### Task requirements
Please read the blog post on election results, which comes ahead of the listing, and answer these questions.
1. What first does the writer say the events of November 4 marked for them as a United States citizen?
2. How long after the re-election of George W. Bush was the op-ed written?
3. What percentage of voters does the op-ed say cast their ballots in Bush's favor?

### Excerpt
^^^^^^^^

There isn't really much more to be said about the events of November 4 - not much of any significance that I can add, anyway. It was my first election as a United States citizen, and a first vote I shall always cherish as my small contribution to a genuine historic moment in time.

But watching the TV pundits' reactions, the declarations that the Republican Party is in danger of being marginalized - just four years afer those same pundits declared the exact opposite - prompted me to dig up an op-ed I wrote one week afer the re-election of George W. Bush four years ago. It wasn't picked up for publication - and as I look back on it now and cringe at some of the phraseology, I recognize and applaud the wisdom of the nation's editors. But I like to think that buried within its crude construction is a hint of presience:

From The Ashes, A Rising?
Kieran Mulvaney

To anybody who had been playing close and objective attention to the polls—and, more importantly, doing the necessary Electoral College math—the results of last Tuesday’s election were scarcely a surprise. But to many of my liberal friends and colleagues, the sheer collective hatred of President Bush, the shared conviction that the man is a moron and that only another moron could vote for him, is so ingrained that the result has set off a bout of depression, disbelief, and denigration of the 51% of voters who cast their ballots in his favor. The only counterbalance to the dismissals of Bush voters as ignorant sheep has been the insistence that they are in fact evil hypocrites.
That reaction—the failure to consider that maybe we lost the argument fair and square, the immediate embrace of the comforting notion that those who didn’t take our side are idiots—is dangerous. It is dangerous because it prevents an accurate assessment of our weaknesses and failings; and it is dangerous because it highlights some of those same weaknesses and failings: namely, a self-righteous sense of intellectual superiority, and a refusal to contemplate that alternative world views contain any shred of legitimacy.
Shocking as it may be to segments of polite urban society, not all of those who voted for Bush are knuckle-dragging, Bible-quoting, homosexual-hating, war-loving, America-firsters; the moral values which many cited as a factor in their vote do not necessarily equate to an orthodoxy that aborting fetuses is a crime against humanity while bombing Iraqis is a blow for freedom. Outside of the evangelical base, there were a lot of voters—from members of rural communities to fiscal conservatives and traditional Republicans leery of pre-emptive war—who were prepared to dump Bush if the Democrats could give them a convincing reason to do so.

^^^^^^^^

### Listed entries
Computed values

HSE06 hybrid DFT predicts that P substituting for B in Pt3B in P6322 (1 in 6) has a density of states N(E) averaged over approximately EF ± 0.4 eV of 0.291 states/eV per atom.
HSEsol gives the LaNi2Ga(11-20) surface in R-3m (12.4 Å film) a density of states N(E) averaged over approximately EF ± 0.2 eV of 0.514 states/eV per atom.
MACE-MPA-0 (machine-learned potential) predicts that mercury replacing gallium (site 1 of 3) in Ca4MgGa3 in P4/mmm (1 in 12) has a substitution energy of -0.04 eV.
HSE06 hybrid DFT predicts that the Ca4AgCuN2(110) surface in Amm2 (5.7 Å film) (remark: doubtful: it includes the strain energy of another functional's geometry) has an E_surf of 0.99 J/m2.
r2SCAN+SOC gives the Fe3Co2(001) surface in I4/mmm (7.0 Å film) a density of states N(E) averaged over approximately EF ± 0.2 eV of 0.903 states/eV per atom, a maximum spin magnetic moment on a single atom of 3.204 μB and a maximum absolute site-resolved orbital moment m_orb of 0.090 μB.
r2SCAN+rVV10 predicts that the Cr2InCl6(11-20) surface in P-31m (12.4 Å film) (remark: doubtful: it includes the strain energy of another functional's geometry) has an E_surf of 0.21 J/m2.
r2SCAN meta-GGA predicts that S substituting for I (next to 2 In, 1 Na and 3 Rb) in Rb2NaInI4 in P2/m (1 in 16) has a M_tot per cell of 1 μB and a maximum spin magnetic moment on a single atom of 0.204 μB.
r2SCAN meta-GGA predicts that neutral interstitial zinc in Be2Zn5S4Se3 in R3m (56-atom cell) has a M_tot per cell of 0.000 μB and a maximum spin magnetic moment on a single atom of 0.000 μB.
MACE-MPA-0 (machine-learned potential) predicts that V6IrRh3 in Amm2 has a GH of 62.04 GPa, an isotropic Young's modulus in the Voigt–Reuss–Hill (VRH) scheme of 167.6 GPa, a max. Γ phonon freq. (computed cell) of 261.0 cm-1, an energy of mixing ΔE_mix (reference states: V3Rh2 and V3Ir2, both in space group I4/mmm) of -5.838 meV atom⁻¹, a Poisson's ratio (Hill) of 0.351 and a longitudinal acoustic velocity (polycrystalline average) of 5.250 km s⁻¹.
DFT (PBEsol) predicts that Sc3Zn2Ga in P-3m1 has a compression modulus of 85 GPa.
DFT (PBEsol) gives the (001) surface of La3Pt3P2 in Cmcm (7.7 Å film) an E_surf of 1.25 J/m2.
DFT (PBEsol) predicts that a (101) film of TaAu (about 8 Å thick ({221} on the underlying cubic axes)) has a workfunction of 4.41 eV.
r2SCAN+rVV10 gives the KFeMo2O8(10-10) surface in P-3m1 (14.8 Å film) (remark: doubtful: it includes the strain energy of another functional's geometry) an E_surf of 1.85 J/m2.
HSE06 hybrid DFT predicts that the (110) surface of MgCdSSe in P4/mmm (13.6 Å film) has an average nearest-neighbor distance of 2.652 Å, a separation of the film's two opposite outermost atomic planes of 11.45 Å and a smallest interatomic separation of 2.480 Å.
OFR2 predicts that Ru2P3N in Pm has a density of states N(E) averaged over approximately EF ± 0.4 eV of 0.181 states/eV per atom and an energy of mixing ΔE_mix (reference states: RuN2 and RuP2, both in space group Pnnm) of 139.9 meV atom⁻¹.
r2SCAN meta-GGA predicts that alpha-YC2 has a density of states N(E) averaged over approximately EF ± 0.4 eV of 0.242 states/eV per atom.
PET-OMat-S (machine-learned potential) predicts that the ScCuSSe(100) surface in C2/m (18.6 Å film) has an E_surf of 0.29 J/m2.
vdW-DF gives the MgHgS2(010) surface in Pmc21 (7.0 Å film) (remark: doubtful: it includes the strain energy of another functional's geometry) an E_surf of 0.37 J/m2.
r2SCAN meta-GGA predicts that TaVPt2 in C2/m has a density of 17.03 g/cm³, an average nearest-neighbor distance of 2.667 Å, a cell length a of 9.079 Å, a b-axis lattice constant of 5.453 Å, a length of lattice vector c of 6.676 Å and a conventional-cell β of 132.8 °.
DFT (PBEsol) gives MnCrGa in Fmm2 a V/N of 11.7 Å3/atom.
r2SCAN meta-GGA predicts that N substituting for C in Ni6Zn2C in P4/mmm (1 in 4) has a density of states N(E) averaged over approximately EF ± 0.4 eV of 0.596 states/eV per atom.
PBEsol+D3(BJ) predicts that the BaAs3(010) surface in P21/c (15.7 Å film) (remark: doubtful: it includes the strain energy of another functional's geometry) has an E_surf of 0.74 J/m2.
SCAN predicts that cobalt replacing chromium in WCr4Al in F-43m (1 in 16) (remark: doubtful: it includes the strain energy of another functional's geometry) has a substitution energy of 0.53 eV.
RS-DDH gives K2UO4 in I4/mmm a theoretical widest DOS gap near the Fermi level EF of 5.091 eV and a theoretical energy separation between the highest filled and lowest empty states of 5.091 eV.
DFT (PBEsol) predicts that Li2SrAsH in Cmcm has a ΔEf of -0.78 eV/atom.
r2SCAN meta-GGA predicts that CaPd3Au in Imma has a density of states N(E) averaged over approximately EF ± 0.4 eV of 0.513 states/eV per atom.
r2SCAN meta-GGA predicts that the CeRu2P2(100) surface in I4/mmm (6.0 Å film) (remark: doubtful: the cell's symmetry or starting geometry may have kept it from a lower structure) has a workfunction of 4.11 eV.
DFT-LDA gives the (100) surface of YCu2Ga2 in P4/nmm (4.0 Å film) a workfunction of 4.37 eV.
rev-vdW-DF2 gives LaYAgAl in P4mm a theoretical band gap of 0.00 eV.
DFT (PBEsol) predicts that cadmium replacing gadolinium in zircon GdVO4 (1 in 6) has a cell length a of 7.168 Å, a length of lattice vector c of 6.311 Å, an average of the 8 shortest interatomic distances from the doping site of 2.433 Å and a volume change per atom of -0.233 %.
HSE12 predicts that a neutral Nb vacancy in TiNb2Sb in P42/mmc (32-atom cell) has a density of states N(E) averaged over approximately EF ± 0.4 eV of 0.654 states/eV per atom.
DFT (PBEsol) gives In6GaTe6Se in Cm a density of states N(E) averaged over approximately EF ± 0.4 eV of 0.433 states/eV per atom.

^^^^^^^^

### Your solution
1. Their first election as a United States citizen, with a first vote.
2. One week.
3. 51%.